화학공학소재연구정보센터
Inorganic Chemistry, Vol.52, No.12, 6985-6993, 2013
Ion Exchange and Structural Aging in the Layered Perovskite Phases H1-xLixLaTiO4
Grinding together the solid acid HLaTiO4 with stoichiometric quantities of lithium hydroxide monohydrate gives the solid solution H1-xLixLaTiO4. The structures of these crystalline phases have been refined against neutron powder diffraction data to show that all of these compounds crystallize in the centrosymmetric space group P4/nmm. The protons and lithium cations occupy sites between the perovskite layers; the former in hydroxide groups that hydrogen-bond to adjacent layers while Li+ is in four-coordinate sites that bridge the perovskite slabs with a geometry intermediate between square-planar and tetrahedral. The reaction proceeds rapidly, but the unit cell size continues to evolve over the course of days with a gradual compression along the interlayer direction that can be modeled using a power law dependence reminiscent of an Ostwald ripening process.
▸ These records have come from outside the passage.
Simulation summary

ZrGa2 (space group Cmmm)
functional: r2SCAN meta-GGA
theoretical density: 7.20 g/cm3
decomposition energy (negative if stable): 26 meV atom⁻¹
cohesive energy of the solid: 4.40 eV per atom
total density of states (TDOS) at EF: 0.29 per eV per atom

AgTe2 (space group Pnnm)
functional: r2SCAN meta-GGA
theoretical density: 6.82 g/cm3
decomposition energy (negative if stable): 13 meV atom⁻¹
cohesive energy of the solid: 2.51 eV per atom
total density of states (TDOS) at EF: 0.49 per eV per atom

LiPdCuBe (space group #129)
functional: DFT (PBEsol)
theoretical density: 6.60 g/cm3
total density of states (TDOS) at EF: 0.27 per eV per atom

YRh3Si2 (space group #191)
functional: r2SCAN+rVV10
theoretical density: 7.98 g/cm3
decomposition energy (negative if stable): 49 meV atom⁻¹
cohesive energy of the solid: 6.32 eV per atom
total density of states (TDOS) at EF: 0.25 per eV per atom

CsLuO2 (space group R32)
functional: r2SCAN meta-GGA
theoretical density: 6.18 g/cm3
decomposition energy (negative if stable): 26 meV atom⁻¹
cohesive energy of the solid: 5.51 eV per atom
experimental value: CsLuO2 (phase not stated): density 7.8 g/cm³

GaSi3P (space group Pmn21)
functional: r2SCAN meta-GGA
theoretical density: 3.04 g/cm3
decomposition energy (negative if stable): 26 meV atom⁻¹
cohesive energy of the solid: 4.23 eV per atom

La2Os2I (space group #187)
functional: r2SCAN+rVV10
theoretical density: 9.09 g/cm3
decomposition energy (negative if stable): 14 meV atom⁻¹
cohesive energy of the solid: 6.08 eV per atom
total density of states (TDOS) at EF: 1.21 per eV per atom

CaAu (space group Pm-3m)
functional: r2SCAN meta-GGA
theoretical density: 8.40 g/cm3
decomposition energy (negative if stable): 38 meV atom⁻¹
cohesive energy of the solid: 3.57 eV per atom
total density of states (TDOS) at EF: 0.66 per eV per atom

On heating, these materials undergo a mass loss because of dehydration but retain the layered Ruddlesden-Popper structure up to 480 degrees C before a substantial loss of crystallinity on further heating to 600 degrees C. Impedance spectroscopy studies of the dehydrated materials shows that Li+ mobility in these materials is lower than the LiLaTiO4 end member, possibly because of microstructural effects causing large intergrain resistance through the defective phases.